Gomez attaches two affidavits to his motion. The first affidavit is from his appellate attorney, stating that the facts contained in Gomez's motion are "true and correct to the best of [her] knowledge." The second affidavit is from Gomez's mother, Ester Fajardo. Fajardo's affidavit states that Gomez was born in El Salvador and came to the United States at the age of fifteen. She also states that Gomez knows a few words in English but is in no way fluent, that he cannot read or write in English, and that he is "unable to communicate at all in English." In addition, Fajardo's affidavit states that neither she, her husband, nor her other son, all of whom served as witnesses for Gomez, are able to speak English and that Gomez's trial attorney failed to communicate with the family or with Gomez, himself, regarding the case. There was no affidavit from Gomez or from Gomez's trial attorney attached to the motion.

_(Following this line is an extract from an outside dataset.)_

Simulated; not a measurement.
{"formula": "Y4AuTe2Se", "space_group": "P2/m", "property": "orbital make-up of the electronic states", "method": {"name": "r²SCAN+rVV10, with Löwdin's projections of the states", "program": "our DFT code", "known_error": "In our tests on 61 crystals, our DFT code and VASP agreed within 0.05 eV on a centre and 1 point on a share nine times in ten, but another choice of orbitals often changes a share by 10 to 60% of itself, and typically moves a centre by 0.1 eV, or by 0.3 for an early metal's d and 0.7 for a metal's p."}, "notes": ["Our DFT code projects the states on free atoms' orbitals, made orthogonal by Löwdin's method, and our own script averages over energy, so counts and shares are approximate.", "A shell's centre is the mean energy of the middle 80% of its filled states, over all its element's atoms, and its marks are the means around their 10% and 90% points. Its count includes its share of the bonds, so a formally empty shell has one too.", "Energies are from the Fermi level, and states are counted down to −12 eV, or −17 for Y 4d, Te 5s, Te 5p and Se 4p. A shell may have gaps between its marks, so its centre is a mean and needn't be a level. Weight in a distant band can pull a mark far out, and the centre too.", "Densities of states are of both spins, and are converged to about 5%, except beside narrow peaks and in dips. Those at the Fermi level are averaged over about 0.1 eV, so beside a steep edge they take in its tail.", "The rest of the states lies in shells that aren't named, such as most elements' outer s, or in no orbital, as between the atoms. Most metals' empty p shells aren't projected on, so their neighbours' counts and shares take in part of that weight.", "The d shell of Y is wide enough to take in part of the neighbours' states, so its weight in the filled states and at the Fermi level can be too high.", "These states are calculated without spin–orbit coupling, which would split Au 5d, Se 4p and Te 5p."], "values": {"filled_shells": {"Y 4d": {"electrons_per_atom": 2.2, "centre_eV": -2.85, "lower_mark_eV": null, "upper_mark_eV": -0.2}, "Au 5d": {"electrons_per_atom": 9.5, "centre_eV": -5.28, "lower_mark_eV": -5.6, "upper_mark_eV": -4.7}, "Te 5s": {"electrons_per_atom": 1.6, "centre_eV": -12.42, "lower_mark_eV": -12.7, "upper_mark_eV": -11.8}, "Te 5p": {"electrons_per_atom": 4.6, "centre_eV": -4.02, "lower_mark_eV": -5.5, "upper_mark_eV": -3.0}, "Se 4p": {"electrons_per_atom": 4.6, "centre_eV": -4.79, "lower_mark_eV": -5.8, "upper_mark_eV": -3.7}}, "states_at_the_fermi_level_per_eV_per_atom": 0.56, "mean_states_per_eV_per_atom_in_ranges_from_the_fermi_level": {"−1.5 to 0 eV": 0.42, "−0.3 to 0 eV": 0.61, "0 to 0.3 eV": 0.45, "0 to 1.5 eV": 0.49}, "shares_at_the_fermi_level_percent": {"Y 4d": 76, "Te 5p": 5, "Au 5d": 1, "Se 4p": 1, "the rest": 16}, "states_at_the_fermi_level_per_eV_per_atom_of_its_element": {"Y 4d": 0.86, "Au 5d": 0.066, "Te 5s": 0.005, "Te 5p": 0.12, "Se 4p": 0.049}}, "structure": {"cell": {"a": 7.434, "b": 4.125, "c": 7.438, "beta": 108.35}, "sites": [["Y", "2m", 0.2532, 0, 0.7747], ["Y", "2n", 0.2342, 0.5, 0.2232], ["Au", "1a", 0, 0, 0], ["Te", "1f", 0, 0.5, 0.5], ["Te", "1g", 0.5, 0, 0.5], ["Se", "1e", 0.5, 0.5, 0]], "relaxed_in": "r²SCAN+rVV10", "starting_structure": "a calculated one from the Alexandria database"}, "ground_state": {"method": "r²SCAN+rVV10", "program": "our DFT code", "energy_above_hull_meV_per_atom": 23, "magnetic_order": "none"}, "notes_on_the_results": {"notes": ["Part of Y 4d lies far down, among the s bands, which pull its lower mark down to −7.7 eV, so that isn't given as a value.", "Within 1.5 eV of the Fermi level the density of states, per eV and atom and averaged over about 0.1 eV, is highest (0.79) at −0.65 eV. It stays above half of that from −0.88 to +0.18 eV. Unaveraged, it is under 0.002, as in a gap or a very light band, from about −2.37 to −1.42 eV."]}, "run_times": {"this_property": ["Our DFT code, r²SCAN+rVV10 single point with density of states (8 atoms, 225 k-points, 1,600-point k-mesh for the density of states): 34 s on 16 vCPUs (AMD EPYC)."]}}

At a hearing on a motion for new trial, the trial court may receive evidence by affidavit or otherwise. Tex. R. App. P. 21.7; Gill v. State, 111 S.W.3d 211, 214 (Tex. App.--Texarkana 2003, no pet.); Scaggs v. State, 18 S.W.3d 277, 281 (Tex. App.--Austin 2000, pet. ref'd). In the present case, the trial court failed to set the motion for an evidentiary hearing, instead crossing out the applicable paragraph on the order and writing in "to be done by affidavit." On appeal, the State contends that Gomez has waived his right to an evidentiary hearing on his motion for new trial because he failed to request such a hearing or to object when the trial court mandated the motion was to be done by affidavit. In order to preserve error for appellate review, an appellant must make a timely objection, state the grounds for the objection, and secure a ruling on the record from the trial court. Tex. R. App. P. 33.1. Gomez, however, did not object to the trial court's decision not to hear oral testimony. As a result, he has presented nothing for appellate review, and we overrule his second issue.
The judgment of the trial court is affirmed.